An so, the allure of a new idea took me. “I should write contemporary romance,” I said to myself. Thanks to my full-time gig working at a media company, I starting thinking about how I could brand myself and about how my idea to write “No Coast Romance” would lend itself well to blog and social posts and multiple ongoing romance series. By “No Coast”, I mean stories based in the midwest, because unlike the east and west coasts, we don’t have a coast. Get it? Please say you get it. Anyway …. Long story short, I’m starting new … again. It’s November, after all, a time for aspiring authors to start fresh, like dieters on New Year’s Day.
After my writing roundtable on November 15, I went home, outlined a new story, drew up character sketches, and opened the new project in Scrivener. This one actually has a title — In Tandem — that I think I’m going to stick with. So unheard of — for me, at least. Almost as unheard of as me doing any outlining before diving in. The fact that I even took these very important steps this time around shows some evolution in my writing process.
The next day, I got my project into NaNo with a whole, legitimate blurb and everything! If anyone is doing NaNo and wants to be my buddy, my username is Laura Patrice, because even back in 2011 I had the foresight to start writing and banding myself under my first and middle names. As of 11:59 p.m. on November 21, I’m at 15,082 words. Not too shabby for officially starting to write on November 16.
The odds aren’t in my favor to finish all 50,000 words by the end of November. And for what I’m writing, a full story will fall somewhere between the 60,000 and 85,000 mark. I’m going to try my damndest, however, to win NaNo, because I’m bad with numbers and I love pinning hope on unrealistic odds. But in all seriousness, what I’m choosing to take from NaNo this time around is that pressure to keep moving forward, to get that word count, to write that full story. Will I go back and polish things up as I push forward? You betcha! But I’m holding off on the more serious edits and restructuring until I go in for the real, legitimate revision of the real, legitimate manuscript.

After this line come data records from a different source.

Calculated properties

[r²SCAN-D4//ωB97X-D3(BJ)] reaction Al(NCO)(g) + e⁻ → Al⁻(g) + NCO(g) (remark: not checked against measurements): 0 K thermochemical threshold energy = 4.56 eV
[RPBE//rev-vdW-DF2] HCO on Mo(111) (remark: the same calculation in rev-vdW-DF2 missed its lab check): reaction energy to form it from the gases CH4, H2O and H2 = 1.39 eV
[HSE06 on r²SCAN geometries] ZnO (hexagonal, P63mc) with 6.25% Ti occupancy on the Zn site (2.6×10²¹ cm⁻³), periodic dopants in charge state q = 0, undoped lattice parameters from r2SCAN, w/o SOC (remark: this method missed its lab check): theoretical Eg(doped) − Eg(undoped), taken between host-like band edges = -0.170 eV
[r²SCAN-D4//PBE0-D3(BJ)] the gas-phase reaction GaEt → GaH + C2H4 (remark: the same calculation in ωB97M-V missed its lab check; the saddle lies below the separated products): ΔH‡_298K for a single step = 74.3 kJ/mol
[a collision-limit estimate on ωB97M(2)//PBE0-D3(BJ)] gas-phase reaction TiCl(OiPr)3 → TiCl(OiPr)2 + OiPr (remark: not checked against measurements): maximum possible log10 k∞ at 200 °C, k∞ in s⁻¹ = -25.2, maximum possible log10 k∞ at 300 °C, k∞ in s⁻¹ = -17.3, maximum possible log10 k∞ at 400 °C, k∞ in s⁻¹ = -11.7
[r²SCAN with semicore states] a-InGaZnO4 at a low density of 5.53 g/cm³, Ga atom (bonded to 4 O at 1.80 to 1.90 Å), sample 4, generated by quenching, no defect introduced (remark: such values missed their lab check; a learned potential made the glass): ⁷¹Ga quadrupolar coupling constant C_Q = -16.5 MHz
[RPBE//rev-vdW-DF2] *CH3CH(CH3)OH → *CH3C(CH3)OH + *H on CO*-precovered Rh(111), 9.9 CO* nm⁻², simulation cell of 1.01 nm² in the surface plane (remark: the barrier may be too low, as DFT didn't follow the whole path; any barrier to entering the layer is left out): ETS − E(gas-phase reactant) = 1.82 eV
[r²SCAN+rVV10 with PBEsol's Born charges and ε∞] rutile TiO2 with 1 Zn for Ti and 2 Ta for Ti in 8 formula units, lowest arrangement found, stress-free, space group Imm2, the ideal rutile cell's axes a ≤ b, single domain at 0 K and fixed strain (remark: this method missed its lab check; functionals disagree on whether it's polar; the cell is polar, so this may be a frozen ferroelectric's response; undoped rutile TiO2 comes out much too soft): secant permittivity along c between ±1 MV/cm = 131, Pc(Ec = 1 MV/cm) − Pc(0) for a field along c = 11.54 μC cm⁻², energy storage density at 1 MV/cm along c = 5.54 J/cm³
[rev-vdW-DF2] reaction Ti(N(CH3)2)4* → Ti(N(CH3)2)3* + N(CH3)2* on Si-terminated C49-TiSi2(021) (axes a < c < b): Ti-N separation at the saddle point for the dissociating bond = 3.26 Å, magnitude of the imaginary vibrational wavenumber at the saddle point, slab kept rigid = 104 cm-1, net Bader charge on the adsorbate in the activated complex = -0.61 e, zero-point energy correction to the forward activation energy = -0.01 eV
[DFT-r2SCAN] S migration in bulk fcc Ag (remark: this method missed its lab check): diffusion barrier of the S_AgV_Ag pair = 0.53 eV, migration barrier of the S interstitial or interstitialcy = 0.47 eV
[rev-vdW-DF2] clean Si(111)-2×2 with adatoms, band of the Si-H stretch of SiH bonded to four Si (one mode per cell) at the reacting site after the step Si2H6(g) → Si2H5* + H* (at an adatom and the nearest rest atom (bare Si and bare Si)), lateral cell size 1.5 nm² (remark: the product may have lower forms): harmonic wavenumber = 2041 cm-1
[DFT-PBEsol] Hf0.5Zr0.5O2 (polar orthorhombic Pca2₁) doped with Al on 6.25% of the cation sublattice and charge-balanced by vacancies on 1.56% of O sites, fully relaxed, one Hf15Zr15Al2O63 special quasirandom structure (SQS), single-domain, x_1 along the long axis and x_3 along P, with P referenced to fluorite (remark: not checked against measurements): piezoelectric tensor component d33 = -2.2 pm/V, piezoelectric tensor component d31 = -4.9 pm/V, piezoelectric tensor component d32 = -2.5 pm/V, piezoelectric tensor component d15 = -7.0 pm/V, piezoelectric tensor component d24 = 16.3 pm/V, d33,f (clamped film, along c) = -4.26 pm/V
[LC-ωPBE-D3(BJ)/SMD//B3LYP-D4 with no outer waters] aqueous conversion of [In(CH3S)(H2O)5]²⁺ (distorted octahedral, singlet, ligand bound by 1 thiol S) to [In(CH3S)(H2O)6]²⁺ (pentagonal bipyramidal, singlet, ligand bound by 1 thiol S), balanced by liquid water; ligand, in any protonation state: methanethiolate (remark: not checked against measurements): ΔG°(25 °C) = 24.7 kJ/mol
[ωB97M-V//ωB97X-D3(BJ)] gas-phase dissociation AlMe2(Me-amd)⁻ → AlMe2 + Me-amd⁻, Me-amd: N,N'-dimethylacetamidinato (remark: not checked against measurements; the ion is at best metastable; a dipole-bound anion wouldn't show in this basis): energy of dissociation at 0 K = 2.81 eV
[r²SCAN+rVV10] M-phase (P21/c) ZrO2 (001) film with 4 layers of metal ions and vacuum on both sides, after adsorption of 2 H2O per 27 Å² on each of the two surfaces (remark: not checked against measurements): cation layer 1–2 spacing change vs. bulk (layer 1 at surface, avg. of both sides) = 1.2 %, cation layer 2–3 spacing change vs. bulk (layer 1 at surface, avg. of both sides) = 0.3 %
[DFT-r2SCAN] amorphous In-Ga oxide (In:Ga = 2:1), In atom (neighbours O at 2.02, 2.09, 2.10, 2.19 and 2.29 Å; nearest metal In at 3.22 Å; 2.44 Å from the defect) at an O vacancy (charge +2; the missing O was bonded to 1 In and 2 Ga; nearest metals Ga at 2.1 Å, In at 2.4 Å, Ga at 2.6 Å, In at 3.3 Å and In at 3.3 Å) (remark: such values missed their lab check, which had only other elements; a learned potential made the glass): ¹¹⁵In quadrupolar coupling constant C_Q = -310 MHz, EFG asymmetry parameter η = 0.51
[DFT-r2SCAN] monoclinic hafnium oxide, N–Mg defect pair (N_O–Mg_Hf), energetically preferred configuration in each charge state (remark: not checked against measurements): relaxation volume at charge +1, Fermi level at the top of the valence band = 3.0 Å^3, relaxation volume in charge state +1 with the Fermi level at the conduction band minimum = 3.8 Å^3, linear strain dependence of the formation energy under in-plane biaxial tension on (001), defect charge +1, Fermi level pinned at the valence band edge = -128 meV/%, slope of defect formation energy vs. tensile strain, uniaxial stress along [100], charge +1, Fermi level at the valence band edge = -79 meV/%
[ωB97M-V//ωB97X-D3(BJ)] F⁻ production by DEA to gas-phase RuHF3 with RuHF2 as the neutral fragment (remark: not checked against measurements; a ground state's spin is unsure): 0 K thermochemical threshold energy = -0.14 eV
[DFT-PBEsol] SrRh6As4 (space group No. 187), geometry optimized at the r²SCAN level: mean Fermi velocity vF = 3.46 ×10⁵ m/s
[r²SCAN-D4//rev-vdW-DF2] solid Ga2(NMe2)4(Me)2, molecular crystal, P21/c, Z = 4 (primitive cell), ordered model of the disordered structure (remark: the same calculation in rev-vdW-DF2 missed its lab check on differences between like compounds; melting and decomposition are ignored; this method overstates metal-organics' vapor pressures, on average over tenfold): common logarithm of the equilibrium vapor pressure in Pa at 25 °C = -0.1, common logarithm of the equilibrium vapor pressure in Pa at 75 °C = 2.4, common logarithm of the equilibrium vapor pressure in Pa at 125 °C = 4.2, sublimation point at 1 Torr = 343 K
[DFT-r2SCAN] amorphous In-Zn-O with In:Zn = 1:3, O atom (bonded to 2 In and 2 Zn; 3.35 Å from the defect) (the lower in coupling of 2 such) at interstitial H (charge -1; as a hydroxyl; nearest metals Zn at 2.3 Å, Zn at 2.4 Å, In at 2.7 Å, Zn at 2.7 Å and Zn at 2.8 Å) (remark: such values missed their lab check; a learned potential made the glass; it may ionize in a larger cell; metals trap two of the electrons, and in HSE06 such forms are almost never as stable as charge +1; the sign means little, as η is near 1): C_Q (e²qQ/h) of ¹⁷O = -1.76 MHz, EFG asymmetry parameter η = 0.91
[DFT-r2SCAN] copper dialuminide (space group No. 140), freestanding 0.99 nm thick membrane with (110) surface orientation, made, 9 atomic planes, both surfaces truncated at the Al plane 1.35 Å above the next Al plane, ordered array of 4.9 N adatoms per nm² on the upper surface: geometry-optimised interlayer separation (layers 1 and 2 from the top) = 1.356 Å, geometry-optimised interlayer separation (layers 2 and 3 from the top) = 0.925 Å, geometry-optimised interlayer separation (layers 3 and 4 from the top) = 0.860 Å
[HSE06 on r²SCAN geometries] amorphous In-Ga-Zn oxide (In:Ga:Zn = 1:4:1), O atom (bonded to 1 In and 2 Ga; 3.10 Å from the defect) at an O vacancy (charge 0; the missing O was bonded to 3 Ga; nearest metals Ga at 1.5 Å, Ga at 1.7 Å, Ga at 2.3 Å, Ga at 3.1 Å and Zn at 3.1 Å) (remark: such values missed their lab check; a learned potential made the glass): C_Q (e²qQ/h) of ¹⁷O = 5.85 MHz
[transition-state theory on HSE06-D3(BJ)//r²SCAN+rVV10] H-terminated Si0.75Ge0.25(001)-(2×1), pseudomorphically strained to Si (−1.0%), reaction H* + H* → H2(g) (recombinative desorption) at neighbouring atoms of two dimers in one row (Ge-H and Ge-H), 2.36 nm² slab cell (remark: r2SCAN+rVV10 missed its lab check on barriers; one random arrangement of the alloy): decadic logarithm of the kinetic constant for passing over the barrier, k in s⁻¹, at 400 °C = 1.6, decadic logarithm of the kinetic constant for passing over the barrier, k in s⁻¹, at 600 °C = 4.6, decadic logarithm of the kinetic constant for passing over the barrier, k in s⁻¹, at 800 °C = 6.5, decadic logarithm of the kinetic constant for passing over the barrier, k in s⁻¹, at 1000 °C = 7.8
[PBE0-D3(BJ)//ωB97X-D3(BJ)] gas-phase DEA reaction FeCl2(CO)3 + e⁻ → FeCl(CO)3⁻ + Cl (remark: not checked against measurements; a ground state's spin is unsure): 0 K thermochemical threshold energy = -0.03 eV
[DFT-r2SCAN] t-phase ZrO2 (P42/nmc) with 12.5% Al (cation-site basis) and 3.12% compensating O vacancies (O-site basis), zero stress, one Zr28Al4O62 special quasirandom structure (SQS) (remark: not checked against measurements; the tetragonal cell is distorted, and is tetragonal only on average): short lattice constant of the pseudocubic cell = 5.059 Å, middle pseudocubic lattice parameter = 5.089 Å, longest pseudocubic axis = 5.174 Å
[rev-vdW-DF2] an adlayer of CH3C on Si-terminated CoSi2(111), 1.12 nm² cell (remark: not checked against measurements; the surface itself rearranges): adlayer formation energy per adsorbate at 3.6/nm², with gaseous CH4 and H2 as reference states = 2.31 eV, adlayer formation energy per adsorbate at 5.4/nm², with gaseous CH4 and H2 as reference states = 2.30 eV, adlayer formation energy per adsorbate at 6.3/nm², with gaseous CH4 and H2 as reference states = 2.29 eV, adlayer formation energy per adsorbate at 7.2/nm², with gaseous CH4 and H2 as reference states = 2.33 eV, adlayer formation energy per adsorbate at 8.1/nm², with gaseous CH4 and H2 as reference states = 2.33 eV
[rev-vdW-DF2] the reaction TaCp(CO)* → Ta(CO)* + (Cp)* on Al-terminated Al3Ta(110) (remark: this method missed its lab check; only an estimate, as no saddle converged): forward activation barrier from the adsorbed reactant = 2.64 eV
[PBEsol ΔSCF on r²SCAN geometries] amorphous SiO2 film with W(110) top and bottom electrodes and 1.8 × 10¹⁴ cm⁻² of extra oxygen, Si atom (bonded to 4 O at 1.60 to 1.65 Å; 3.3 Å into the amorphous SiO2 from the electrode's outer plane) in a stack (remark: atoms' shifts narrowly missed their lab check; one small model of the interface; the stack has a lower, rebuilt form; the oxide's binding energies are probably too high): binding energy of the silicon 2p core level from the Fermi energy, calibrated using one experimental line = 102.90 eV
[scalar-relativistic PBE0] an isolated pair of neutral O and Pd atoms, lowest electronic state found, head-on collision, by centre-of-mass energy (remark: not checked against measurements): distance of closest approach r0 at E = 1000 eV = 0.4506 Å, distance of closest approach r0 at E = 3000 eV = 0.2929 Å
[DD-RSH-CAM] 2H-tungsten diselenide, Ge dopant on a Se site (Ge_Se): 0–0 transition energy for electron capture starting from charge state 0 = 1.01 eV, structural relaxation energy after a defect of charge 0 captures an electron = 0.31 eV, average vibrational quantum for electron capture by a centre of charge 0 = 21 meV, lower limit on the Huang–Rhys factor for electron capture by a center of charge 0 = 14.6, classical barrier height Eb for radiationless electron capture at defect charge 0 = 0.39 eV, vertical emission energy for radiative electron capture by the 0 state = 0.70 eV
[r²SCAN + Landauer transport] bcc molybdenum (110) junction with an approximately 10 Å thick melt-quenched W2C film at the interface, small samples, N = 3, lowest-energy one taken, film stack named from the bottom layer upward, close-packed directions parallel (remark: this method missed its lab check on sharp joins of pure metals; a learned potential made the glass; the film has reacted with the leads): specific resistance = 2.57 fΩ m², average reflection probability R = 74.8 %, G/A (Landauer) = 0.2914 ×10¹⁵ S/m²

I’ve been taking some concrete steps to make the dream of publishing a real, achievable goal. Approaching this new WIP with the same urgency I feel when I’m actually participating in NaNoWriMo is just one of those steps. I’ll be chronicling the others in future posts, because in addition to writing novels, authors — and aspiring authors like me — have to keep up a website. Good thing I work in digital media. +1
So, world, I’m starting fresh. Hear me roar and etc. Writing career, here I come!